▶ [Passage for review]:
════════════════════

Verification of Object-Oriented Programs

Jean-Baptiste Tristan & K. Rustan M. Leino

Recap

We have seen how to reason about
- Functional programs
- Imperative code without and with pointers
Now we are going to “verify” objects

Objects and verification

Verifying objects is different from code
So far, an invariant was always attached to a single function of statement
In an object, the invariant is shared by all methods in the class

The invariant might need to be framed using this

  class B {

    var x: nat

    predicate Invariant()
      reads this
    {
      x % 2 == 0
    }

  }

Objects and verification – 1

constructor

  class B {

    // ...

    constructor(x: nat)
      requires x % 2 == 0
      ensures Invariant()
    {
      this.x := x;
    }

  }

Objects and verification – 2

Methods might also need to be framed
Methods/functions that read the object usually requires the invariant as a precondition

Methods/functions that modify the object must ensure the invariant as a postcondition

  class B {

    // ...

    method Add(y: nat)
      requires Invariant()
      modifies this
      ensures Invariant()
    {
      this.x := this.x + 2 * y;
    }
  }

Objects and verification – 3

Some functions/methods read from the object
Typically, they ensures some postcondition

The invariant must be strong enough for the postcondition to hold

  class B {

    // ...

════════════════════

▶ [How to complete this task]: According to the slides on verification of object-oriented programs, what must methods or functions that modify the object ensure as a postcondition?

════════════════════

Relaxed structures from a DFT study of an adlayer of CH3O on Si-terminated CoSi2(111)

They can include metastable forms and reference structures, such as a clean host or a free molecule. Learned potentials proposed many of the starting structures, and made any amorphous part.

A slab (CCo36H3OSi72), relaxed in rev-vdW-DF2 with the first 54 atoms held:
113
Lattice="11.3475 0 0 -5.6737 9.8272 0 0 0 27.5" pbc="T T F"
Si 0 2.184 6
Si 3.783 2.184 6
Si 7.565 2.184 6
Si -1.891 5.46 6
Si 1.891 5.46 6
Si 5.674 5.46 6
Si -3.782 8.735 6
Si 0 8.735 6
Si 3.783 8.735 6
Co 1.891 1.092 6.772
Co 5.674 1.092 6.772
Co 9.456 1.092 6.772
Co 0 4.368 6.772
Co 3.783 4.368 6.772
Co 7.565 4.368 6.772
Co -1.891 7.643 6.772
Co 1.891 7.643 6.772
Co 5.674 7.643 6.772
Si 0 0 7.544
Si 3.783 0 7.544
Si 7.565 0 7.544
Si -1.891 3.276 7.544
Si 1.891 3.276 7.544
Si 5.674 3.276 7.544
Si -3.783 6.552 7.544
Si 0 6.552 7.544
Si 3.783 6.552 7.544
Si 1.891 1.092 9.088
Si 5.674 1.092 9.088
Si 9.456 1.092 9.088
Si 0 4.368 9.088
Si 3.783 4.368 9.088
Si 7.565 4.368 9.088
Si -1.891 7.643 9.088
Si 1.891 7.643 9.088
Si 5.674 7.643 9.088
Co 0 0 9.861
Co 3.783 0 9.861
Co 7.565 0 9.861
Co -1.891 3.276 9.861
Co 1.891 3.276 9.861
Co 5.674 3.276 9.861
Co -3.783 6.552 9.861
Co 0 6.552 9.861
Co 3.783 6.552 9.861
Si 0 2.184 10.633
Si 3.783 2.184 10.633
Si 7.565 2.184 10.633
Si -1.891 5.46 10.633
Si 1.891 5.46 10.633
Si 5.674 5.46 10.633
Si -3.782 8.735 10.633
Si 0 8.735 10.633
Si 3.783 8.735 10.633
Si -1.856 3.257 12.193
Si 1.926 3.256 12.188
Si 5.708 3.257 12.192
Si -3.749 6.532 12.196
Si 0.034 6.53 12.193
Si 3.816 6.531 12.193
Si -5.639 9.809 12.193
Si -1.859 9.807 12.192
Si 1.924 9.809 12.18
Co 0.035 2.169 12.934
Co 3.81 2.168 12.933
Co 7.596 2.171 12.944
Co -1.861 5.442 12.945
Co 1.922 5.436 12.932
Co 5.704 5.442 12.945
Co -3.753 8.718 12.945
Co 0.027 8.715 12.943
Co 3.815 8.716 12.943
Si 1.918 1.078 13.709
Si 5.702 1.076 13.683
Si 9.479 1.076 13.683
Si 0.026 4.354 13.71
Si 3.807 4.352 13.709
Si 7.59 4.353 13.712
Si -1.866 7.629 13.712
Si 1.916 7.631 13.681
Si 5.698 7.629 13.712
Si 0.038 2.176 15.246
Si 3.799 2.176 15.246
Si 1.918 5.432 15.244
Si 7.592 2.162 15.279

════════════════════

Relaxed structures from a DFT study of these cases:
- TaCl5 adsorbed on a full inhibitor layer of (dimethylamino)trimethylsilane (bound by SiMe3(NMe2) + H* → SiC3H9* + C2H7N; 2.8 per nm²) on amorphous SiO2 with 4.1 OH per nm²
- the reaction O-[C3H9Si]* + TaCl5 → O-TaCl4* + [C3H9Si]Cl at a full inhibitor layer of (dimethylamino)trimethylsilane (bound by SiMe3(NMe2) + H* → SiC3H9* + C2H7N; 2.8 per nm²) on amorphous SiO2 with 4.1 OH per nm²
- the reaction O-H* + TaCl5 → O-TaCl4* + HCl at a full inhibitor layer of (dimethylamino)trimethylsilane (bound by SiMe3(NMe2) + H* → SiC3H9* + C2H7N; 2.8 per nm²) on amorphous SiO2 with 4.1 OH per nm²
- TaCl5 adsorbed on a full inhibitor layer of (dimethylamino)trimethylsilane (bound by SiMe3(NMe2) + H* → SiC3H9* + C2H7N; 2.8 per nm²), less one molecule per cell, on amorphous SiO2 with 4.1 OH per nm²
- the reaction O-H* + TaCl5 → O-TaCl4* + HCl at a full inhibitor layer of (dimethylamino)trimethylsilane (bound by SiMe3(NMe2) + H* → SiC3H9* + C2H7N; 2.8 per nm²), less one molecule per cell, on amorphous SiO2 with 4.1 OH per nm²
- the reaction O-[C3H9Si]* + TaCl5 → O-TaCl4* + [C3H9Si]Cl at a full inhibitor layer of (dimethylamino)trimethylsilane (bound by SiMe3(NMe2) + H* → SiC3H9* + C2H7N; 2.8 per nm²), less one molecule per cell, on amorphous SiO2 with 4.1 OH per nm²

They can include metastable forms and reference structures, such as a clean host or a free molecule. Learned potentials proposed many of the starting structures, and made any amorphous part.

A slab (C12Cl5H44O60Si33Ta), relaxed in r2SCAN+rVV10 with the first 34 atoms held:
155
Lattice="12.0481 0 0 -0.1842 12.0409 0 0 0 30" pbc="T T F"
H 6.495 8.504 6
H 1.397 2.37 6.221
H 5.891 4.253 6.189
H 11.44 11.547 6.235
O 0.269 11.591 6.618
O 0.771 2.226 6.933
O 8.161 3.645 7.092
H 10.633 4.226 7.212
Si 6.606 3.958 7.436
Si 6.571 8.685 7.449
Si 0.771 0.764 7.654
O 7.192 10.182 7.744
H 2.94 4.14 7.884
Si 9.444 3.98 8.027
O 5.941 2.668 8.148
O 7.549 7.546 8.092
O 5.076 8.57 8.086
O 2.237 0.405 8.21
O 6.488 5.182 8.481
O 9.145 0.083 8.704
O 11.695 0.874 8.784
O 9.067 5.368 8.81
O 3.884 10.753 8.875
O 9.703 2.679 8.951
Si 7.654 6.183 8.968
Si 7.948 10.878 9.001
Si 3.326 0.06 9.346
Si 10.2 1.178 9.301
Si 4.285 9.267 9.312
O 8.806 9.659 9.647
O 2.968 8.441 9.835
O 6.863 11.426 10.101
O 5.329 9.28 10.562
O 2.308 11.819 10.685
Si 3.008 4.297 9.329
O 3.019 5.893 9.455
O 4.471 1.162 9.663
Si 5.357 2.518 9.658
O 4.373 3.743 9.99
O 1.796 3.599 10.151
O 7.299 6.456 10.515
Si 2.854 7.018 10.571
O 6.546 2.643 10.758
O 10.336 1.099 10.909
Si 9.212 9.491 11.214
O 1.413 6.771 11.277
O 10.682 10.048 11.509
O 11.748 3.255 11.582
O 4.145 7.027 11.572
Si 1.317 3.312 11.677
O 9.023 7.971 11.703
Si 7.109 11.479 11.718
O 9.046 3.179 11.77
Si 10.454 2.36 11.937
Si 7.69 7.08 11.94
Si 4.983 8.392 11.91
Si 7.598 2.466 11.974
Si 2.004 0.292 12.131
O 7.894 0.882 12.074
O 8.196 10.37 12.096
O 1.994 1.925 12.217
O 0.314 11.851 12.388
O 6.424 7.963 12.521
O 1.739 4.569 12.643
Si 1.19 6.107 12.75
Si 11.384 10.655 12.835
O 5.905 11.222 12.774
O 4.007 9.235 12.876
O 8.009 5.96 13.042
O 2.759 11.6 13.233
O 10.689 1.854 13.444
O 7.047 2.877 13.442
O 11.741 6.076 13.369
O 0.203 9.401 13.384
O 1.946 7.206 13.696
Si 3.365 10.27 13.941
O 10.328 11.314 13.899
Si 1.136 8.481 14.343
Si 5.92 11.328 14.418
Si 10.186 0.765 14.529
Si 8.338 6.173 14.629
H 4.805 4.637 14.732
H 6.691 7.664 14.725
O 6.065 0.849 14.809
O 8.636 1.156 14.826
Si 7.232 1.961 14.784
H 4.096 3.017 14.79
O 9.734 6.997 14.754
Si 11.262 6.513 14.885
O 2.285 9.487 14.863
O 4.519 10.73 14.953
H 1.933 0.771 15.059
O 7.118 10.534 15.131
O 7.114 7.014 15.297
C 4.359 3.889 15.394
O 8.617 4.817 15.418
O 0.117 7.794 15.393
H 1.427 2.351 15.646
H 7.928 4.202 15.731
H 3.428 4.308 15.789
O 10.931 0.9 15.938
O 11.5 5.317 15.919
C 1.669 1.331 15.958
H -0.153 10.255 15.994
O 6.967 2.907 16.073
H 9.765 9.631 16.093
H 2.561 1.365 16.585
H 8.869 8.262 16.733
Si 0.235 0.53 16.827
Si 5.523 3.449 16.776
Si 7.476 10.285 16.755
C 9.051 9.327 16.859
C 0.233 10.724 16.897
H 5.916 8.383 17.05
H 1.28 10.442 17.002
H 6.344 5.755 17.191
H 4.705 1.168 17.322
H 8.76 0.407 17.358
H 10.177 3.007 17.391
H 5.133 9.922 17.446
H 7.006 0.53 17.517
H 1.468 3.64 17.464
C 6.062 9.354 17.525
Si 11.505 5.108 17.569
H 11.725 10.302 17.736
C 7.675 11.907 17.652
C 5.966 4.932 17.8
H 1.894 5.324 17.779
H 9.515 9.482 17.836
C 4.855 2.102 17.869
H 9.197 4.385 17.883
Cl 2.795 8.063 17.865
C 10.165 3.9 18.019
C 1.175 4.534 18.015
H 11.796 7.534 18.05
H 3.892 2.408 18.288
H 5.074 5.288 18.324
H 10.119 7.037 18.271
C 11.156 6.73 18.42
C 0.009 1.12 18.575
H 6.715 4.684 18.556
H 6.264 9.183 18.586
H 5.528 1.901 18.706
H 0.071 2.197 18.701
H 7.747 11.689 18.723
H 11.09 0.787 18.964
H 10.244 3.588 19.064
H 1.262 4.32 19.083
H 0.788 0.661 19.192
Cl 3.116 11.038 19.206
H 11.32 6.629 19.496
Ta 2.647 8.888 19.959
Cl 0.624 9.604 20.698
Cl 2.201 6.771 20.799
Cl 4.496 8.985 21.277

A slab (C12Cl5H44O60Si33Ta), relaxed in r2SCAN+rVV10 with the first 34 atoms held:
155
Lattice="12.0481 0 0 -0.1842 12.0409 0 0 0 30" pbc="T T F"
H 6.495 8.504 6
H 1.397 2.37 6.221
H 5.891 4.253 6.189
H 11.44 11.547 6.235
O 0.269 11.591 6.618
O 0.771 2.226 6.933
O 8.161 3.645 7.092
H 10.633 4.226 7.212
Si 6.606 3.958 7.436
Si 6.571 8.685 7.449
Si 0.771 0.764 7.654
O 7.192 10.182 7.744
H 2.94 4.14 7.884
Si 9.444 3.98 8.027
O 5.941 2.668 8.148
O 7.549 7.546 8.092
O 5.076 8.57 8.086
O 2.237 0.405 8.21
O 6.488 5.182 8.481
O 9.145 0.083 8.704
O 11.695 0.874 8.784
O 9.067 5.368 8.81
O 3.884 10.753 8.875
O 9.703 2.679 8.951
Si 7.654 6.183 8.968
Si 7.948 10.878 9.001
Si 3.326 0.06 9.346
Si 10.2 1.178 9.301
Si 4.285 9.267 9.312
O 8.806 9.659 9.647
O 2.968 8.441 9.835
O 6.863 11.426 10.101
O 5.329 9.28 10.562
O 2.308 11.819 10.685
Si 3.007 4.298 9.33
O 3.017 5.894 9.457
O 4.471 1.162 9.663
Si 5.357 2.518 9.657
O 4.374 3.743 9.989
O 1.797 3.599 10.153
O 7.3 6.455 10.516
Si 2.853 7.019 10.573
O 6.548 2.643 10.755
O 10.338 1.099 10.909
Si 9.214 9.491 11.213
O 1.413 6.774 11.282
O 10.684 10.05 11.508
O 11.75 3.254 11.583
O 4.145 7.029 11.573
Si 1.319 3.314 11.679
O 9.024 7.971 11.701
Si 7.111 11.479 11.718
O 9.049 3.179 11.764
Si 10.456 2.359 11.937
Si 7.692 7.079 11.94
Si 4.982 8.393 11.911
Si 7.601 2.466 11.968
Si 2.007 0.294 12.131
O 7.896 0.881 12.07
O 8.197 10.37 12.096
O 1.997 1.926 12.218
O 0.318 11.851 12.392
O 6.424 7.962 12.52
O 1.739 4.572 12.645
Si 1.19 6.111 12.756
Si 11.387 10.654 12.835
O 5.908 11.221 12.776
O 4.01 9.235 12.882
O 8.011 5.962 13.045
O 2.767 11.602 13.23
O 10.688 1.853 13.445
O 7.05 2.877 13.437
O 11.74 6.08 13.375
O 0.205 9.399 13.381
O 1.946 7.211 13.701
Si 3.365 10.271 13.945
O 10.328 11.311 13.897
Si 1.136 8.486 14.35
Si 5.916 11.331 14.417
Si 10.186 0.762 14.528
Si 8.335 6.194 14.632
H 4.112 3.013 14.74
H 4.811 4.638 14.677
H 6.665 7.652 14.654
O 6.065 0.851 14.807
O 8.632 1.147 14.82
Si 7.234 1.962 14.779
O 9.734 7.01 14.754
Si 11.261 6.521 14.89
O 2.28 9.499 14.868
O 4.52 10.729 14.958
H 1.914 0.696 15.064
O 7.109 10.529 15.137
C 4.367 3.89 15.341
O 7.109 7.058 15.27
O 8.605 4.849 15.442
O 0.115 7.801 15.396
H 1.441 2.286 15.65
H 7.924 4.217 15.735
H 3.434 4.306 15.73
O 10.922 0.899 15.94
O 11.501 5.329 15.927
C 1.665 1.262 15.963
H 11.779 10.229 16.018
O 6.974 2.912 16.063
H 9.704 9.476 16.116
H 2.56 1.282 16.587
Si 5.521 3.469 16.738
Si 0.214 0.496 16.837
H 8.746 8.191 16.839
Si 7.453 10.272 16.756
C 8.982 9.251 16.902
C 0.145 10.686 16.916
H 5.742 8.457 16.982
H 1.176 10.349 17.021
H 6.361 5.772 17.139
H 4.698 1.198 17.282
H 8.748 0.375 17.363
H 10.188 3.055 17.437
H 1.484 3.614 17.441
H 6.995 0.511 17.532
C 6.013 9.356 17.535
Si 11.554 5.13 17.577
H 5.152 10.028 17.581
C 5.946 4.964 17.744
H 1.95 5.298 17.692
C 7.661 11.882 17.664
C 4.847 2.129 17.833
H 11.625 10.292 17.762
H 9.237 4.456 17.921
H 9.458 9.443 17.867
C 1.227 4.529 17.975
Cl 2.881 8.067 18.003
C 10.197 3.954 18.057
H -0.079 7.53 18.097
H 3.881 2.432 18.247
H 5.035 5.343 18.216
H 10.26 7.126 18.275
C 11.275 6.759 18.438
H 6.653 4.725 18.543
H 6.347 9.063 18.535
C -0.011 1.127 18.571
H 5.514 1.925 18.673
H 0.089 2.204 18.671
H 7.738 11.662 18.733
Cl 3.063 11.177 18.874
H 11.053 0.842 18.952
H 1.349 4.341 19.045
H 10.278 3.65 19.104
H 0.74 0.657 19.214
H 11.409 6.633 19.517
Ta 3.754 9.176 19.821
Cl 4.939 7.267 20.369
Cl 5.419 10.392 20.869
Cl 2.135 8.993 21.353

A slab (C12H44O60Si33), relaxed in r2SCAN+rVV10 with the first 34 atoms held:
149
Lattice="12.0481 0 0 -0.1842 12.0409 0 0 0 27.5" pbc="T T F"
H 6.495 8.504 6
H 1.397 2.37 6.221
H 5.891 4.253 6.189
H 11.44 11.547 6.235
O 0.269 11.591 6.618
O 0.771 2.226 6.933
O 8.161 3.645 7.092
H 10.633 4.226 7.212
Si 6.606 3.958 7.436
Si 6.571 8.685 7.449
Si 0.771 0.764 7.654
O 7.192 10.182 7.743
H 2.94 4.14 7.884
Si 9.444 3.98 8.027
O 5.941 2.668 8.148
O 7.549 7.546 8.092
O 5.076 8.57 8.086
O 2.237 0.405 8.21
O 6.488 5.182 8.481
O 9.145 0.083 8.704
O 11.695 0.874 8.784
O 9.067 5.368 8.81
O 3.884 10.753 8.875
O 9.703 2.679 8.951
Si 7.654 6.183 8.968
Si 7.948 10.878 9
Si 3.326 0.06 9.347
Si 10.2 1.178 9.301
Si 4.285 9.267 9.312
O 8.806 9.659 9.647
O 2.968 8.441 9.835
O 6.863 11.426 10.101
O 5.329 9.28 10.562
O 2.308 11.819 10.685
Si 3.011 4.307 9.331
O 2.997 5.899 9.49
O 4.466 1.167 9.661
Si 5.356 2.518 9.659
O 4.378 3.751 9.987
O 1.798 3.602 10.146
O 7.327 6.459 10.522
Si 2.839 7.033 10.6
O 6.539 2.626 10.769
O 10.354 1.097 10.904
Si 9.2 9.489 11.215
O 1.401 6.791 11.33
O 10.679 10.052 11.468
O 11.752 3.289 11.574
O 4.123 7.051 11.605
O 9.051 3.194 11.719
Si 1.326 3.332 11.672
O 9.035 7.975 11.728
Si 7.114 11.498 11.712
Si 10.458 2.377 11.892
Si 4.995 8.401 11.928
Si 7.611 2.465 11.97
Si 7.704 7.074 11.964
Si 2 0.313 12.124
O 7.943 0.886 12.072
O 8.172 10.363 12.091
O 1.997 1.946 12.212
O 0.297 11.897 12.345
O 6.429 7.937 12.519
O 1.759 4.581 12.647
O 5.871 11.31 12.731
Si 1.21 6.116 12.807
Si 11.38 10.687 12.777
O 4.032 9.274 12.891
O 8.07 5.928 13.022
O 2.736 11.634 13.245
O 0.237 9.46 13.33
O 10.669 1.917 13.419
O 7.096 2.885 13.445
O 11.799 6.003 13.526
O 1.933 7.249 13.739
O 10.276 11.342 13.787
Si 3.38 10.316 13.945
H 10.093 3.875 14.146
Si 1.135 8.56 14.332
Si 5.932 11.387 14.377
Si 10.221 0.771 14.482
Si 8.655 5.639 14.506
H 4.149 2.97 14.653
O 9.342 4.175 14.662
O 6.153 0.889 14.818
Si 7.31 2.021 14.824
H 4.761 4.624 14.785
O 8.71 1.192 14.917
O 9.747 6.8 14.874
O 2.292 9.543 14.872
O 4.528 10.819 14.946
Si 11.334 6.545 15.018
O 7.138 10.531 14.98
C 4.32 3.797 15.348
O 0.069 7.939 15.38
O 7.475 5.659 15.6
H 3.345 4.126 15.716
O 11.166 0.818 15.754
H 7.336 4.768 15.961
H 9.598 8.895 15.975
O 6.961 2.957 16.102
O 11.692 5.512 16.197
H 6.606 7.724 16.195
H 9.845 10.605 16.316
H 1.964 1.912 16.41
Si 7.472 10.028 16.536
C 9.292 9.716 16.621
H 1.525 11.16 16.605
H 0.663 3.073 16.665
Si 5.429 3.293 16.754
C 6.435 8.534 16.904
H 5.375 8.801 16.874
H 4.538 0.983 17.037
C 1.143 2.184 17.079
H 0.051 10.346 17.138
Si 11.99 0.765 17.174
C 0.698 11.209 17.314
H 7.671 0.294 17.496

════════════════════

▶ [Task answer]: The invariant.